All of these approaches are mutually reliant on huge battery production facilities, and that is unlikely to change. By the time more modular setups become possible, whether due to technological advancement or cost decreases, the geographical centres of battery production will be firmly established, though whether they coincide with existing centres or will be found in new regions remains to be seen.

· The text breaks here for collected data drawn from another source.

Relaxed structures: SrZnB2O5

One point defect at a time was put into SrZnB2O5: B vacancy; B interstitial; Zn interstitial. The perfect cell has 27 atoms. Its lattice was held, and the atoms relaxed.

SrZnB2O5 (C2), relaxed in PBEsol (GPAW):
{"group": "C2", "cell": {"a": 6.186, "b": 9.053, "c": 3.82, "beta": 98.41}, "sites": [["B", "4c", 0.1794, 0.7079, 0.3695], ["O", "2b", 0, 0.7751, 0.5], ["O", "4c", 0.1991, 0.2962, 0.8152], ["O", "4c", 0.2281, 0.5617, 0.4217], ["Sr", "2a", 0, 0.0022, 0], ["Zn", "2b", 0, 0.4197, 0.5]]}

A neutral B vacancy in SrZnB2O5 (C2), 27-atom cell, spin-polarized, relaxed in r2SCAN (VASP):
26
Lattice="-5.6827 0 -3.7939 -3.6611 -4.5424 3.7568 -3.6611 4.5424 3.7568" pbc="T T T"
O -4.361 0.555 -1.497
O -8.149 -2.027 -0.757
Sr -9.316 -4.322 0.043
Sr -6.309 -0.228 0.08
O -4.098 -1.691 0.453
O -7.743 2.683 0.684
B -8.564 1.813 1.327
B -2.094 1.765 1.448
O -8.268 0.498 1.471
O -1.913 0.455 1.744
O -3.275 2.436 1.773
O -6.643 -2.009 1.933
O -9.73 2.4 1.887
Zn -9.637 -0.81 2.01
Zn -3.469 -0.686 2.109
O -11.134 0.445 2.087
Zn -6.857 3.636 2.108
O -4.879 0.68 2.239
B -4.515 2.004 2.243
B -10.905 1.768 2.315
B -7.727 -2.628 2.44
O -5.247 3.027 2.77
O -8.654 -1.929 3.224
Sr -6.697 -0.308 3.7
O -4.823 -2.054 4.534
O -8.086 1.595 4.578

A neutral B vacancy in SrZnB2O5 (C2), 27-atom cell, spin-polarized, relaxed in PBEsol (GPAW):
26
Lattice="-5.6276 0 -3.778 -3.6511 -4.5267 3.7791 -3.6511 4.5267 3.7791" pbc="T T T"
O -4.343 0.559 -1.458
O -8.103 -2.03 -0.72
Sr -9.238 -4.302 0.099
Sr -6.272 -0.258 0.11
O -4.057 -1.658 0.455
O -7.691 2.693 0.728
B -8.516 1.806 1.351
O -8.224 0.483 1.452
B -2.076 1.752 1.46
O -1.885 0.441 1.762
O -3.254 2.429 1.787
O -9.677 2.388 1.933
O -6.588 -2.004 1.966
Zn -9.578 -0.806 2.041
Zn -3.45 -0.675 2.124
O -11.083 0.425 2.144
Zn -6.853 3.603 2.209
O -4.869 0.673 2.265
B -4.494 1.999 2.269
B -10.848 1.75 2.364
B -7.681 -2.612 2.486
O -5.209 3.028 2.812
O -8.589 -1.888 3.27
Sr -6.663 -0.306 3.742
O -8.045 1.609 4.546
O -4.799 -2.055 4.551

A neutral B interstitial in SrZnB2O5 (C2), 27-atom cell, spin-polarized, relaxed in r2SCAN (VASP):
28
Lattice="-5.6827 0 -3.7939 -3.6611 -4.5424 3.7568 -3.6611 4.5424 3.7568" pbc="T T T"
O -7.456 0.863 -1.859
O -7.962 -1.728 -0.74
Sr -6.079 0.084 -0.089
O -7.591 2.814 0.543
B -5.254 -2.853 1.149
B -8.421 1.98 1.226
O -8.15 0.66 1.367
O -6.316 -2.039 1.564
B -2.239 2.072 1.601
O -8.098 -3.679 1.662
Zn -3.075 -0.54 1.704
Zn -9.607 -0.586 1.78
O -9.607 2.574 1.78
Zn -6.796 4.002 1.894
B -7.631 -2.47 1.997
O -3.555 2.503 2.033
O -4.757 0.407 2.058
O -11.064 0.66 2.193
B -10.793 1.98 2.335
B -4.617 1.689 2.449
O -8.352 -1.671 2.81
O -5.581 2.17 3.311
Sr -3.792 -4.459 3.686
Sr -6.766 -0.085 3.677
B -6.766 2.978 3.677
O -7.951 2.17 4.043
O -5.18 -1.671 4.544
O -8.775 0.407 5.296

A neutral B interstitial in SrZnB2O5 (C2), 27-atom cell, spin-polarized, relaxed in PBEsol (GPAW):
28
Lattice="-5.6276 0 -3.778 -3.6511 -4.5267 3.7791 -3.6511 4.5267 3.7791" pbc="T T T"
O -7.376 0.857 -1.847
O -7.905 -1.706 -0.7
Sr -6.046 0.075 -0.065
O -7.54 2.821 0.567
B -5.226 -2.856 1.173
B -8.364 1.985 1.262
O -8.086 0.66 1.396
O -6.28 -2.029 1.589
B -2.226 2.072 1.612
O -8.069 -3.67 1.714
Zn -3.051 -0.538 1.696
Zn -9.548 -0.565 1.823
O -9.548 2.578 1.823
Zn -6.766 3.989 1.949
B -7.591 -2.455 2.033
O -4.738 0.389 2.072
O -3.537 2.497 2.056
O -11.01 0.66 2.25
B -10.731 1.985 2.384
B -4.59 1.671 2.472
O -8.306 -1.65 2.854
O -5.554 2.144 3.347
Sr -3.771 -4.452 3.71
Sr -6.734 -0.083 3.712
B -6.734 2.944 3.712
O -7.914 2.144 4.077
O -5.162 -1.65 4.57
O -8.73 0.389 5.352

A neutral Zn interstitial in SrZnB2O5 (C2), 27-atom cell, relaxed in r2SCAN (VASP):
28
Lattice="-5.6827 0 -3.7939 -3.6611 -4.5424 3.7568 -3.6611 4.5424 3.7568" pbc="T T T"
O -4.022 0.288 -1.857
O -7.953 -1.846 -0.746
Sr -6.197 0.208 0.017
O -4.468 -1.482 0.844
O -8.653 0.381 0.822
B -5.274 -2.524 1.251
B -8.516 1.632 1.344
O -7.244 2.132 1.438
B -2.171 1.894 1.453
O -6.52 -2.105 1.743
O -1.902 0.588 1.67
Zn -10.012 -0.576 1.926
O -9.543 2.393 1.912
B -10.9 1.994 2.094
O -3.216 2.568 2.113
B -7.469 -2.965 2.379
O -4.892 0.809 2.365
Zn -3.43 -0.432 2.516
B -4.488 2.096 2.542
Zn -7.052 3.243 3.052
O -5.19 3.079 3.151
O -8.139 -2.488 3.413
Sr -3.703 -4.068 3.56
Sr -6.856 -0.281 3.574
Zn -10.054 -0.554 4.231
O -5.035 -1.9 4.376
O -8.59 0.722 5.03
O -5.717 0.888 5.309

A neutral Zn interstitial in SrZnB2O5 (C2), 27-atom cell, relaxed in PBEsol (GPAW):
28
Lattice="-5.6276 0 -3.778 -3.6511 -4.5267 3.7791 -3.6511 4.5267 3.7791" pbc="T T T"
O -4 0.288 -1.868
O -7.901 -1.843 -0.703
Sr -6.155 0.224 0.048
O -4.44 -1.461 0.843
O -8.588 0.37 0.86
B -5.244 -2.508 1.263
B -8.46 1.629 1.375
O -7.187 2.147 1.432
B -2.161 1.884 1.475
O -1.884 0.575 1.69
O -6.482 -2.083 1.774
Zn -9.94 -0.577 1.967
O -9.479 2.381 1.973
O -3.203 2.562 2.141
B -10.833 1.979 2.156
B -7.42 -2.957 2.412
O -4.884 0.798 2.404
Zn -3.414 -0.434 2.51
B -4.47 2.088 2.581
Zn -7.026 3.23 3.065
O -5.167 3.075 3.201
O -8.076 -2.495 3.469
Sr -3.703 -4.033 3.578
Sr -6.824 -0.297 3.625
Zn -10.008 -0.552 4.268
O -5.018 -1.899 4.407
O -8.546 0.719 5.066
O -5.713 0.869 5.357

EVs are undoubtedly already changing the global automotive industry. In these early stages, it is not clear exactly which direction the industry will ultimately go in, or even if one path will ultimately prove better than the other. At present, the imbalance between supply and demand for EVs mean all approaches will likely be met with some degree of success. Only when the balance is redressed may we see the future model emerge.
Old habits
Batteries are reliant on a cocktail of minerals; cobalt, nickle, graphite, manganese and more, but it is lithium that we are all perhaps most aware of. It’s no surprise that when EVs became more common in the middle of the last decade, levels of lithium extraction also began to increase, with 71% of lithium extracted going on to be used in batteries. Compare this to 2010 when less than a quarter of all lithium extracted went towards batteries. Without adaptation, the supply chain for lithium and minerals as a whole risks bringing about another raft of environmental problems, but that need not be the case as not all mining processes are equal.
Ore mining
Hard rock ore mining involves colossal machines carving great scars into the landscape. The land impact of this method is actually relatively low when compared to the underground reservoirs discussed further down the page; the most significant environmental impact comes from the 15 tonnes of carbon emissions that accompany every tonne of lithium that is extracted from the earth. Consider that 80,000 tonnes are already extracted on an annual basis with a relatively low current demand for EVs, when we look at what will be required in the future, ore mining’s environmental impact could be very significant.
Underground reservoirs
To obtain lithium from underground reservoirs, saltwater from those reservoirs is pumped to the surface where the water is allowed to evaporate leaving a more concentrated saline solution from which salts, and therefore lithium, is obtained. Using this method cuts greenhouse gas emissions by two thirds, to only five tonnes per tonne of lithium. It does, however, require six times more land, and almost triple the volume of water for each tonne of lithium. The latter is of particular concern given that these underground reservoirs are commonly found in areas where water supply is often limited.
A third way
Both of the above methods have significant environmental drawbacks which are unlikely to be compatible with a resilient supply chain in the age of net zero and environmental consciousness. Fortunately, there is a third way. Geothermal waters are best known as a potential source of renewable energy, however these heated waters can become enriched with minerals as they pass through rock. Should those rocks be rich in lithium, as in Cornwall for example, the brine too becomes enriched with lithium. By pumping this enriched, superheated water to the surface, renewable energy can be obtained and lithium extracted with close to no environmental impacts, representing the best of all worlds.
Ore mining and underground reservoirs are highly location specific, with the largest sources found in Australia and South America. It is no coincidence that these locations are the largest producers of lithium in the world. Geothermal extraction makes lithium far more accessible across the world, with projects already underway across Europe and North America. A more diversified lithium supply chain stands to ease battery supply problems and more rapidly usher in the EV age.